Gravitational Constant: Why Is It Fundamental?

[Vishwasks001]

Hi,

I was wondering if there is any need in the theory of relativity for Newton's Gravitational Constant 'G' to remain a fundamental constant.

Constant in Coulomb's Law can be expressed in 'c' and 'pi', then why Constant in Newton's Law needs to be a fundamental constant??

 

[Dale]

Hi Vishwasks001, weldome to PF!

I would say that no dimensionful constant is fundamental. The only fundamental ones are the dimensionless ones like the fine structure constant:

http://math.ucr.edu/home/baez/constants.html

 

[PeterDonis]

In classical GR, the gravitational constant $G$ can be viewed as just a unit conversion factor, just like $c$ is. (More precisely, $G / c^2$ converts units of mass to units of length.)

In quantum gravity, it's not quite so clear. In quantum field theory, it doesn't make sense to give mass and length the same units; instead, they should have units which are the inverse of each other. So a constant that relates a mass to a length, which is what $G$ basically does, should have units of length squared, or inverse mass squared--i.e., it should not be dimensionless. This is closely related to the fact that the simplest quantum theory of gravity, a spin-2 field, is not renormalizable, because its coupling constant is not dimensionless (whereas field theories with a dimensionless coupling constant, such as QED, are renormalizable).

 

[Vishwasks001]

In classical GR, the gravitational constant $G$ can be viewed as just a unit conversion factor, just like $c$ is. (More precisely, $G / c^2$ converts units of mass to units of length.)

In quantum gravity, it's not quite so clear. In quantum field theory, it doesn't make sense to give mass and length the same units; instead, they should have units which are the inverse of each other. So a constant that relates a mass to a length, which is what $G$ basically does, should have units of length squared, or inverse mass squared--i.e., it should not be dimensionless. This is closely related to the fact that the simplest quantum theory of gravity, a spin-2 field, is not renormalizable, because its coupling constant is not dimensionless (whereas field theories with a dimensionless coupling constant, such as QED, are renormalizable).
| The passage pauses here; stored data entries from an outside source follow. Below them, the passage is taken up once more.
When SnKAsS5 (space group Pbam, No. 55) is calculated with r2SCAN+rVV10, the average QTAIM charge of K is 0.85 e, the average QTAIM charge of Sn is 1.63 e, the average QTAIM charge of As is 0.87 e and the average QTAIM charge of S is -0.67 e.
Crystal; Space group; Case; measured; Theory; Result
TaNbGe(001); Pnma; 12.7-Å-thick slab; -; PBEsol; density of states within about 0.2 eV of the Fermi level 0.568 states/eV per atom
ordered InAs0.875Sb0.125; R3; N_{As} defect (site 2 of 3), site fraction 1/14; -; HSE06; calculated gap between filled and empty levels 0.031 eV
GeSi5; R32; -; -; LDA; energy of formation 0.0 eV/atom
LaYGe3; Cmcm; -; -; HSE06; density of states within about 0.2 eV of the Fermi level 0.437 states/eV per atom
La4ZnCd2HgSi4; C2; -; -; r2SCAN; volume 24 Å³/atom
dilithium peroxide; P-6m2; -; LiO (P63/mmc): volume = 8.47 Å³/atom (diffraction); PBEsol; volume 8 Å³/atom
RbLi2AcBiSb; C2/m; -; -; HSE06; elastic Debye temperature 189.6 K
Mg2SeI2; P-3m1; two-dimensional crystal, 1L; -; HISS+SOC; ionization energy 6.7 eV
Simulation summary

Crystal  Case  Method  Remark  Result
interstitial Ag in amorphous Na2Si2O5  charge q = 0, average of all cells  PBEsol on r2SCAN geometries  not checked against measurements; a learned potential made the glass  migration barrier over 10 Å from the lowest-energy site 0.75 eV
Si–N bond rupture upon H3PO4 attack on the silicon nitride model compound Si(OH)2F-NHSiH3 in aqueous media  microsolvated by 3 extra waters, 1 mol/L etchant, associative route  ωB97M-V/SMD//B3LYP-D4  this method missed its lab check; ωB97M-V's Si-N barriers are far below those from measured etch rates  ΔG‡(25 °C, largest rise from reactants or any earlier minimum) 36.2 kJ mol⁻¹; log10(k_Eyring/s⁻¹) per bond at 25 °C with 1 mol/L etchant 6.5; log_10 of the per-bond second-order Eyring rate constant (M⁻¹ s⁻¹) at 25 °C in the dilute limit 6.5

Computed values

According to DFT (r2SCAN), triclinic Li4TeO5 [P-1] has a bulk modulus K of 83 GPa. According to DFT (r2SCAN), monoclinic ordered Sr0.5Ca0.5NpO4 [P2/c] has an absolute value of the spin moment μ_S at the Np site (SOC included) of 0.87 μB. At the DFT (r2SCAN) level, Pt5Ga [Cmmm] shows a DOS at the Fermi level (SOC included) of 0.84 per eV per atom. At the r2SCAN+rVV10 level, orthorhombic Sr4AuN2 [Cmcm] shows a volume of 24.3 Å^3/atom.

Simulation summary

| Crystal | Symmetry | Case | Theory | Remark | Result | observed |
|---|---|---|---|---|---|---|
| RuNi3Si4 | Pm | - | DFT-PBE | - | density of states within about 0.2 eV of the Fermi level 0.230 states/eV per atom | - |
| Pt2Pd2GeSi3 | Pm | - | DFT-PBE | doubtful: it includes the strain energy of another functional's geometry | formation energy -0.51 eV/atom | - |
| GeSiO4 | Pmn21, orthorhombic | - | DFT-PBEsol | - | lattice constant a 2.782 Å; lattice constant b 8.656 Å; lattice constant c 4.304 Å; density 5.277 g/cm³; mean distance to the nearest neighbour 1.814 Å | - |
| MnS | R-3m, rhombohedral | +0.8% biaxial strain in the (0001) plane | DFT-PBE | - | net magnetic moment 0.00 μB/atom | - |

I am not sure if I understand the term renormalizable. But I understand what you have said.Would it violate GR or QFT rules if G is expressed as a product or multiple of c?

 

[PeterDonis]

I am not sure if I understand the term renormalizable.

Here is an overview:

https://en.wikipedia.org/wiki/Renormalization#Renormalizability

Be warned, this is a complicated subject (and further questions on it should go in the Quantum Physics forum, not here).

Would it violate GR or QFT rules if G is expressed as a product or multiple of c?

Yes, because they are two different conversion factors. Different systems of units will have different ratios between these conversion factors, so there is no way to reduce them to just one (with the other being a fixed function of the one).

Or, if you view them as coupling constants, they are different, because they are associated with different interactions (G with gravity, c with electromagnetism), so you can't combine them into one.

 

[Vishwasks001]

Or, if you view them as coupling constants, they are different, because they are associated with different interactions (G with gravity, c with electromagnetism), so you can't combine them into one.

If somebody does, then what laws would it violate??

 

[PeterDonis]

If somebody does, then what laws would it violate??

The laws that say gravity and electromagnetism are different interactions with different coupling constants.

 

[Vishwasks001]

Thank you.